- [EXTRACTED TEXT]:

○ ○ ○ ○ ○

[ClusterLabs] Coming in Pacemaker 2.0.5: on-fail=demote / no-quorum-policy=demote

clusterlabs at t.poki.me clusterlabs at t.poki.me
Thu Aug 13 11:34:30 EDT 2020

Sorry, followed too much into the intermixing of two rather unrelated
things, when failure occurs and when quorum is lost.  I've meant to
dedicate the comment solely to the latter, but managed to cross that
line.  Corrections below:

On 8/13/20 12:32 PM, clusterlabs at t.poki.me wrote:
> wanted to point out one thing that occurred to me when thinking about
> the paragraph below.
> On 8/12/20 8:57 PM, Ken Gaillot wrote:
>> Similarly, Pacemaker offers the cluster-wide "no-quorum-policy" option
>> to specify what happens to resources when quorum is lost (the default
>> being to stop them). With 2.0.5, "demote" will be a possible value here
>> as well, and will mean "demote all promotable resources and stop all
>> other resources".
>> The intended use case is an application that cannot cause any harm
>> after being demoted, and may be useful in a demoted role even if there
>> is no quorum. A database that operates read-only when demoted and
>> doesn't depend on any non-promotable resources might be an example.
> Perhaps not that expected corollary with this cluster-wide setting
> (only acknowledged when the cluster is upgraded in its entirety?), if
> I understand it correctly, is that previously promoted resource will
> get stopped anyway once it depends on a simple resource that doesn't
> specify "on-fail" on its own (putting global/resource defaults aside).

○ ○ ○ ○ ○

- [WHAT TO DO]: List every date in the mailing list post about Pacemaker 2.0.5, together with the time given beside it, in order of appearance.

- [DATA PROVIDED]:
○ ○ ○ ○ ○

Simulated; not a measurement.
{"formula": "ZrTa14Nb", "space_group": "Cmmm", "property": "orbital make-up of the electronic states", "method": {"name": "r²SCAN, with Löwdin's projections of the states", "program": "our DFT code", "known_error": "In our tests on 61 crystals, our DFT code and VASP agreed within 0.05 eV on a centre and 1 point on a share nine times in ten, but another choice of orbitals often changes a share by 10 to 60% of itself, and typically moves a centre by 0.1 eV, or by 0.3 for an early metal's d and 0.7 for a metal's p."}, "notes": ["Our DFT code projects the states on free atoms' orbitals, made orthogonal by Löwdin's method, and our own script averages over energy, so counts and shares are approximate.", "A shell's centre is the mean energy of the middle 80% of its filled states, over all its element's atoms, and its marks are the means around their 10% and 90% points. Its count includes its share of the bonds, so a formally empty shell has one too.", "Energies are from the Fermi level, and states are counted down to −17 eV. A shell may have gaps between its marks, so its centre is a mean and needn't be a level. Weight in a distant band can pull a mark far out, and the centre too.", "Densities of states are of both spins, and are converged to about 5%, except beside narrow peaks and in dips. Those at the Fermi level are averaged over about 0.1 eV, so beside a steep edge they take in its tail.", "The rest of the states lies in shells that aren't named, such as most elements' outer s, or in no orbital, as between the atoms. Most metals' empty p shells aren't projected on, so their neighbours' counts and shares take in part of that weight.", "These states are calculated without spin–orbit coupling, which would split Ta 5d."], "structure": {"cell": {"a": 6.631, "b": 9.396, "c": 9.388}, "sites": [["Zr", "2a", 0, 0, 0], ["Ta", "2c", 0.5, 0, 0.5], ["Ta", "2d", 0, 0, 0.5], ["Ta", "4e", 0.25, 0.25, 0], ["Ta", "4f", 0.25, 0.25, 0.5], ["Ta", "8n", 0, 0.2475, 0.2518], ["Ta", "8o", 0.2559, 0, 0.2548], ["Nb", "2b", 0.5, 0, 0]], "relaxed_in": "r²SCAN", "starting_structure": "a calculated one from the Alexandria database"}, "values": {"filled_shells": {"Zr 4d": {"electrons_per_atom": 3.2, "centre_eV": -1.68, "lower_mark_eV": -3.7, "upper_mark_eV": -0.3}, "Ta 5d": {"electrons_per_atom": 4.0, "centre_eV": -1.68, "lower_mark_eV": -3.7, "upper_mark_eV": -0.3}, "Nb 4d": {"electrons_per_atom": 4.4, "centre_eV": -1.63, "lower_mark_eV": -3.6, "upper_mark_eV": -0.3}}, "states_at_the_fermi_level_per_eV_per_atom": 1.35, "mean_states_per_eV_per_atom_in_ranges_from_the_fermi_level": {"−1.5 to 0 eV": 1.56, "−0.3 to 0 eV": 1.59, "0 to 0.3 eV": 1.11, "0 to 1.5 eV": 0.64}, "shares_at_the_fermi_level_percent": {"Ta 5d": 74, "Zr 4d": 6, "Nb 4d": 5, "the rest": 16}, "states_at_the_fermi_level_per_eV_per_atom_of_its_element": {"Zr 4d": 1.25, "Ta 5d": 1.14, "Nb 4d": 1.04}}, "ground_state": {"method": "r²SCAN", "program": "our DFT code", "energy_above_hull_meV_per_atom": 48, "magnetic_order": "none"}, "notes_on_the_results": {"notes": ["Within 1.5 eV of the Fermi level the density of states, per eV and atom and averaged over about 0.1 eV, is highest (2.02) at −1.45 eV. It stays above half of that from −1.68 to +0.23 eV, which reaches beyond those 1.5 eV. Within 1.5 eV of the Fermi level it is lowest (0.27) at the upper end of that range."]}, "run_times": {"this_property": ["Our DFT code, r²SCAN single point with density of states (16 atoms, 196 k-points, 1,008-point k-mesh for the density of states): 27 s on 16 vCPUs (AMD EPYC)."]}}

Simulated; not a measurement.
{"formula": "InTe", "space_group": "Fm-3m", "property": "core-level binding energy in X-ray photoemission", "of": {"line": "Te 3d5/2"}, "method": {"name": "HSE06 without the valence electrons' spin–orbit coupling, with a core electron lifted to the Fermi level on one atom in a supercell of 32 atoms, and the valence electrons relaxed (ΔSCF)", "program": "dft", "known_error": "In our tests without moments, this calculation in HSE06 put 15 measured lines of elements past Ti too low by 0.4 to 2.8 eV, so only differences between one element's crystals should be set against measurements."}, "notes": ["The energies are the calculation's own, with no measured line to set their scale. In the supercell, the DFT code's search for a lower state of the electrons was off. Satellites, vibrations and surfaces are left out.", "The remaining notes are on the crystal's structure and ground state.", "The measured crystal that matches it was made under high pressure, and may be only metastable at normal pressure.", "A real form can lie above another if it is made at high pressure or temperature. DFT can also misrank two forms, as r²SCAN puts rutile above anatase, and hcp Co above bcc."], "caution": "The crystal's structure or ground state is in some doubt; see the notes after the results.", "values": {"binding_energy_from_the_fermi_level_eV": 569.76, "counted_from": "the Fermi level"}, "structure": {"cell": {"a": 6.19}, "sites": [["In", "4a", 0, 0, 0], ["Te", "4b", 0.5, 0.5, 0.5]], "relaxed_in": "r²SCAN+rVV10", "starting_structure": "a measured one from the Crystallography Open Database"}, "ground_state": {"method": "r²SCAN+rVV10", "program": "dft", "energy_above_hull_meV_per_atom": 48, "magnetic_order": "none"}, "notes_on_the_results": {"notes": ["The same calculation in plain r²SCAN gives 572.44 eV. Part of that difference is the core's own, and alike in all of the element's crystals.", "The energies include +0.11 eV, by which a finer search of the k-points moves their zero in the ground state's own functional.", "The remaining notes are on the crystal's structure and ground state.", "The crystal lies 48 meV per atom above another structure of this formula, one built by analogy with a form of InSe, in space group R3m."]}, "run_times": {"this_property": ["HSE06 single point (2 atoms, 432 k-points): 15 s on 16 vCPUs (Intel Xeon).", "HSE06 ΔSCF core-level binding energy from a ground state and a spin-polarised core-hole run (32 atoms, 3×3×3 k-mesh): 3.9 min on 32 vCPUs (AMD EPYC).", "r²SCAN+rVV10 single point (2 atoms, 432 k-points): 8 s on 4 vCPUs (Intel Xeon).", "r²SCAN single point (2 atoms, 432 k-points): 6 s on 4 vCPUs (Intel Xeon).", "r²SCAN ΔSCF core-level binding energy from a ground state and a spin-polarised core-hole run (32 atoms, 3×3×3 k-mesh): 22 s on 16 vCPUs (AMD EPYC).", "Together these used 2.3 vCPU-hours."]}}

○ ○ ○ ○ ○

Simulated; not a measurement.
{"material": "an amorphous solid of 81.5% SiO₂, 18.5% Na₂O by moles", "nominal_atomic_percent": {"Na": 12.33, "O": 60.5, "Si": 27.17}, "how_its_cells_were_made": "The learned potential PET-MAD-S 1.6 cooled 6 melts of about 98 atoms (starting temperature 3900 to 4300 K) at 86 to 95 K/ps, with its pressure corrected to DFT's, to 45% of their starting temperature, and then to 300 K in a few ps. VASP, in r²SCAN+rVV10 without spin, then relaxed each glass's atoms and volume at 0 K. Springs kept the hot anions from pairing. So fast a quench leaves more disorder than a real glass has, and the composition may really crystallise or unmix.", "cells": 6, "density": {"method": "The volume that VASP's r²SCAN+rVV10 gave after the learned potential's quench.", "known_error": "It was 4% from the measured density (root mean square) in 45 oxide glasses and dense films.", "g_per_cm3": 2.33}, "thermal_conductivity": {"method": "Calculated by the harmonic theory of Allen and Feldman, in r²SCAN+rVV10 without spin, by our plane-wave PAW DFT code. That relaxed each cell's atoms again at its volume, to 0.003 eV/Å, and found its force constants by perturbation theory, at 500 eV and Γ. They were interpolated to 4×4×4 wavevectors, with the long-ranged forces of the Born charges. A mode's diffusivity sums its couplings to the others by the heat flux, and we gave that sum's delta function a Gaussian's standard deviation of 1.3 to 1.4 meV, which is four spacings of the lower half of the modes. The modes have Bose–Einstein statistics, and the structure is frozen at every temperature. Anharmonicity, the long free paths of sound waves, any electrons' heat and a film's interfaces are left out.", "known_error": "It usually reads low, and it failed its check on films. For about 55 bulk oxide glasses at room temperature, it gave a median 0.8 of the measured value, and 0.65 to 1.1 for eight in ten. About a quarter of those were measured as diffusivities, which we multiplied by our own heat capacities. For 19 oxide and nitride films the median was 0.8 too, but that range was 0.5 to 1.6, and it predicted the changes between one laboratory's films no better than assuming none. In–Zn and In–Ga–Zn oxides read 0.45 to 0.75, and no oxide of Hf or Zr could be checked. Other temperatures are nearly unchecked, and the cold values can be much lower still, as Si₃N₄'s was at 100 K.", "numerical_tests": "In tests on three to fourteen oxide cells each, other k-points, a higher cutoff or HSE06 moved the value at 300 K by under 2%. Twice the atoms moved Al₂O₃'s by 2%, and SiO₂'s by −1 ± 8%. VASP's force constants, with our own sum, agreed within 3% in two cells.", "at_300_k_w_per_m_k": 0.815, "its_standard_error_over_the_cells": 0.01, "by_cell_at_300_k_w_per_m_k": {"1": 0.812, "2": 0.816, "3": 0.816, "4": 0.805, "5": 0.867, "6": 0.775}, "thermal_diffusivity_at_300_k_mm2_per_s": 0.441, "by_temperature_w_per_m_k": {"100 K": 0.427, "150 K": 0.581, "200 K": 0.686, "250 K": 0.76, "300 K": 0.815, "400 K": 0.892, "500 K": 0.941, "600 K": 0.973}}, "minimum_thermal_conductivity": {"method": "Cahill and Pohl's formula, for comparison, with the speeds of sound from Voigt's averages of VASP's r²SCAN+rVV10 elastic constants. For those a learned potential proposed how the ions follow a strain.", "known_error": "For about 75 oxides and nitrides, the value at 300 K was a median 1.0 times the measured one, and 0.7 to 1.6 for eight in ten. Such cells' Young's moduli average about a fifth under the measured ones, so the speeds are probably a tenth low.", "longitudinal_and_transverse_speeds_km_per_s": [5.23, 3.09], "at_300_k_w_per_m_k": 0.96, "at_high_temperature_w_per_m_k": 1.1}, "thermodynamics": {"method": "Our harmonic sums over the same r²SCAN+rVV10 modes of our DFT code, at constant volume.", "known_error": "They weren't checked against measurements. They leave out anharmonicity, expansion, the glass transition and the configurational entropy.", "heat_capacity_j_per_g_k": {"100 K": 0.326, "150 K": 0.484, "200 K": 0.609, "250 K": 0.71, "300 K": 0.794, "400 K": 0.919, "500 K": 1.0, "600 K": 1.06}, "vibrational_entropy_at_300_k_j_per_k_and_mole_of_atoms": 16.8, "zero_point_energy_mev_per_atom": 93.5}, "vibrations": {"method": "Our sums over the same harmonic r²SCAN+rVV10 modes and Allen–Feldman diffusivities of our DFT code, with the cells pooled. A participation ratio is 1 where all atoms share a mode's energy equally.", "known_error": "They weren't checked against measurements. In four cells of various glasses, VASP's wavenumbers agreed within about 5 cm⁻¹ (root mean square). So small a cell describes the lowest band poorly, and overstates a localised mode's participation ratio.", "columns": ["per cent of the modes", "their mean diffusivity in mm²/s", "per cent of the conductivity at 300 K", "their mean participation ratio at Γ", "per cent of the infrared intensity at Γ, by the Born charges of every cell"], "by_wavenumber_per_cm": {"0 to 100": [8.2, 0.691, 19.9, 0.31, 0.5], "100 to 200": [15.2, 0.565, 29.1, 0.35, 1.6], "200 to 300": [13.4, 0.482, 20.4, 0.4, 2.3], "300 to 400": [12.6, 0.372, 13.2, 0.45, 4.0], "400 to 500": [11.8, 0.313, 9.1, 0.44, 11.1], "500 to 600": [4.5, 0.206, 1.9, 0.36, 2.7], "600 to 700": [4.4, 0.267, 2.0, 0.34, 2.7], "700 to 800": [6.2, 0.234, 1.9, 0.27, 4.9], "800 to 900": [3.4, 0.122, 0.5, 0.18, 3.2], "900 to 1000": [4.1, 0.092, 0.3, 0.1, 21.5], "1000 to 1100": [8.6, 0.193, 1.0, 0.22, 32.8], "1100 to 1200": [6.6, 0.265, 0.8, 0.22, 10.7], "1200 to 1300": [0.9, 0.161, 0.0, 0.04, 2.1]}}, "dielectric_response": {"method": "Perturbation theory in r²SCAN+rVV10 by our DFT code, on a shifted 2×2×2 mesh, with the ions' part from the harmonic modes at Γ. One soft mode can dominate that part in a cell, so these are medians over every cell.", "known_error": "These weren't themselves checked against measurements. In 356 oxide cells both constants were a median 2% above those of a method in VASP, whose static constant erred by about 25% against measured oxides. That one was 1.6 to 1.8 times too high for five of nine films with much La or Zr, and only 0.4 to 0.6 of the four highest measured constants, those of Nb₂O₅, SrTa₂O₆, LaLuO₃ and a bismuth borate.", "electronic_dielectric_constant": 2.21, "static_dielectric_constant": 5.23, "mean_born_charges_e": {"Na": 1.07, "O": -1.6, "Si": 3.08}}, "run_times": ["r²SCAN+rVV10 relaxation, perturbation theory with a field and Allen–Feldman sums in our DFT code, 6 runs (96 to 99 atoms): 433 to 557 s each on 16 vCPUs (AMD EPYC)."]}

○ ○ ○ ○ ○

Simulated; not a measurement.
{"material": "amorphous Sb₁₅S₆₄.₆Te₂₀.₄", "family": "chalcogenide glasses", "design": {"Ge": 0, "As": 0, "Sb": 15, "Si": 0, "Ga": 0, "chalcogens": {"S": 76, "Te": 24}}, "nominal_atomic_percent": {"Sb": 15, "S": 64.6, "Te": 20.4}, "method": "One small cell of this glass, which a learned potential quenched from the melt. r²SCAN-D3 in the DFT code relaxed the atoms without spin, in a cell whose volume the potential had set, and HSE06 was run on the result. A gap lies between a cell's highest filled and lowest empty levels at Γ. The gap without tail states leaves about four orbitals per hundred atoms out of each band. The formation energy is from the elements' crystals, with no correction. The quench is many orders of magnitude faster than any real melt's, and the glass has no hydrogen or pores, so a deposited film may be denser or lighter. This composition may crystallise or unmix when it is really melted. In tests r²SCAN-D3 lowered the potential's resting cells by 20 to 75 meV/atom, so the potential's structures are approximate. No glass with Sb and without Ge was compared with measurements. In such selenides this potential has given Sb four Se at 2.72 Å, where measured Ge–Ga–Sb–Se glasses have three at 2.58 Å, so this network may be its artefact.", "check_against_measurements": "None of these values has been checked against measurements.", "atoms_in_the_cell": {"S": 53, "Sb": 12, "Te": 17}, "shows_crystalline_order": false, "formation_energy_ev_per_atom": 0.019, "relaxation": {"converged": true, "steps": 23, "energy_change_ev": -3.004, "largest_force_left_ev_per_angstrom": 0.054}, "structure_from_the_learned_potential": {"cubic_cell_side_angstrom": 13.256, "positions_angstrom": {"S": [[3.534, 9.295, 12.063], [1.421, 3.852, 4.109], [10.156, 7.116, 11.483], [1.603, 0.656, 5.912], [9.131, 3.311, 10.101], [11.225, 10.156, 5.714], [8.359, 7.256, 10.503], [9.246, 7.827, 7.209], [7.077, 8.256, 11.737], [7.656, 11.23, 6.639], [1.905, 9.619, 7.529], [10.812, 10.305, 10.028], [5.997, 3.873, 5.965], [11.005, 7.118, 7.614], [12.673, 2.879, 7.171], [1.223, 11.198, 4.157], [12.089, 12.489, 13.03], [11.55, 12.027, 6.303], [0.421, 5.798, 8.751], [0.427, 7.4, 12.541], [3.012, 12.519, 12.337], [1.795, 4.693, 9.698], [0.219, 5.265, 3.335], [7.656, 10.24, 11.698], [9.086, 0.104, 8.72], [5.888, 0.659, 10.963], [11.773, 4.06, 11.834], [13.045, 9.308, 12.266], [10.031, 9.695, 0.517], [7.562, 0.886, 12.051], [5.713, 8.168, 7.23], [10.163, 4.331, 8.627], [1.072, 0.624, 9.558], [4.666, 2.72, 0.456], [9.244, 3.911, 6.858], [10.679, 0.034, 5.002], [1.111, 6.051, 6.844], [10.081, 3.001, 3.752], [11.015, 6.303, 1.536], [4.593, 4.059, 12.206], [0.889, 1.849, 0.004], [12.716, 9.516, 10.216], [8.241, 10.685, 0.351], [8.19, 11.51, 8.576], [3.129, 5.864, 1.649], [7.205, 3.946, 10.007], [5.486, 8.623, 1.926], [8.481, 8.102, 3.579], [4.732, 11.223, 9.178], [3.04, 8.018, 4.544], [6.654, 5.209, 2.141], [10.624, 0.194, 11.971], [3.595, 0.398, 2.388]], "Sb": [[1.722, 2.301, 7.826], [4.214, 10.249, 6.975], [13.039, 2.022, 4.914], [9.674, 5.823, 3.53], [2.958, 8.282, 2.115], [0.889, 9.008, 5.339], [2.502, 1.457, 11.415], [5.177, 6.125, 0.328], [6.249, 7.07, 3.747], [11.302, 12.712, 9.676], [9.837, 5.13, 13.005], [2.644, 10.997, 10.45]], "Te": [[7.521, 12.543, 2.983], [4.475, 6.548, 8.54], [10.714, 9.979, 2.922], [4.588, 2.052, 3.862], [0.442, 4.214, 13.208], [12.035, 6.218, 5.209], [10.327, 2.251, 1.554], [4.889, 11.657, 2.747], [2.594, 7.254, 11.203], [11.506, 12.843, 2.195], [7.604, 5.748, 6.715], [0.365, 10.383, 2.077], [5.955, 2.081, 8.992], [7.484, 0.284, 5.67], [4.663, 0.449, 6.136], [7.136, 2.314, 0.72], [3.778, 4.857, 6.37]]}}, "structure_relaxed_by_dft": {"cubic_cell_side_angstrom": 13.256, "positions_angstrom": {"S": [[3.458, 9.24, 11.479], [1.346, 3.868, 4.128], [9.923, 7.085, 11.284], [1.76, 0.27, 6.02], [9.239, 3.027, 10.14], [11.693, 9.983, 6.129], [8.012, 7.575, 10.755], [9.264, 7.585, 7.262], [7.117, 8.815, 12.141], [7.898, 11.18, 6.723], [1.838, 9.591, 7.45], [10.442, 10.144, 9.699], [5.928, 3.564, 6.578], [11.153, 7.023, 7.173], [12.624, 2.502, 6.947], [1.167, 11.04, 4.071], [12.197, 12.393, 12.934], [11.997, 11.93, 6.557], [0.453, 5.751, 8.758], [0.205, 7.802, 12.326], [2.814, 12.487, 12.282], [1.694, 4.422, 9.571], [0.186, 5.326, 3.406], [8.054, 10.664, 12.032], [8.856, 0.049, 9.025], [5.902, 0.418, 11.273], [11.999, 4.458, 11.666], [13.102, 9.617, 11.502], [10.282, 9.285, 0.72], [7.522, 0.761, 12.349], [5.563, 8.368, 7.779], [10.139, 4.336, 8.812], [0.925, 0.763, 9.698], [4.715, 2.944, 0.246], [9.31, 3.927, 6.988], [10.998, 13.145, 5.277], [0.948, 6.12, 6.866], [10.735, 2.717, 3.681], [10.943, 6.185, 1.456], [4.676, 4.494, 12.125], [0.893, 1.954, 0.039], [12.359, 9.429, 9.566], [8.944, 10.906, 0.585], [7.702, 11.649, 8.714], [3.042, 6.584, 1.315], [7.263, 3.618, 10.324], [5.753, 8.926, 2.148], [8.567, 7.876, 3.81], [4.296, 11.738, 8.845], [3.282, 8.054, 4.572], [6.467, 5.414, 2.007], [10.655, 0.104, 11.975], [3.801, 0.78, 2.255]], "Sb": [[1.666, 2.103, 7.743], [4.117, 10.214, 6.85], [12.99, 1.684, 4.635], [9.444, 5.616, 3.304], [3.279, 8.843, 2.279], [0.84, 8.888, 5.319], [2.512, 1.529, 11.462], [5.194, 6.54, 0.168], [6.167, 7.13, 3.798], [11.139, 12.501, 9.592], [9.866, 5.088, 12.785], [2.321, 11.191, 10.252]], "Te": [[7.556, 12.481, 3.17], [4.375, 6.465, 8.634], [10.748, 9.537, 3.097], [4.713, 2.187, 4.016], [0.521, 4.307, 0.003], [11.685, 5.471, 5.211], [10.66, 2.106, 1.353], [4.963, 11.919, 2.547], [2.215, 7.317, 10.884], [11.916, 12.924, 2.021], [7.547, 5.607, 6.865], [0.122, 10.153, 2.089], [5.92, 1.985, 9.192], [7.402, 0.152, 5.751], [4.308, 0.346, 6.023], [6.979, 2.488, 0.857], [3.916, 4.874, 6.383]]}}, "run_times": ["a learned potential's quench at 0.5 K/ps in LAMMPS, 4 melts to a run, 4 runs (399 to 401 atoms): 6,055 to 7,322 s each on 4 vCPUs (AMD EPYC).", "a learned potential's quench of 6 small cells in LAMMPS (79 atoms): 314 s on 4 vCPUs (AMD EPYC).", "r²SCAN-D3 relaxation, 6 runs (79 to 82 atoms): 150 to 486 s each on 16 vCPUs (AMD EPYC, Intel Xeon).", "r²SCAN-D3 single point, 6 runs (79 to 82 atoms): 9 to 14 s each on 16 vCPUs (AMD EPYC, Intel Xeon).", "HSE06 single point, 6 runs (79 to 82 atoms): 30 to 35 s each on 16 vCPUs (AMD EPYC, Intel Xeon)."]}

○ ○ ○ ○ ○

- [PROBLEM SOLUTION]:
- Thu Aug 13 11:34:30 EDT 2020
- 8/13/20 12:32 PM
- 8/12/20 8:57 PM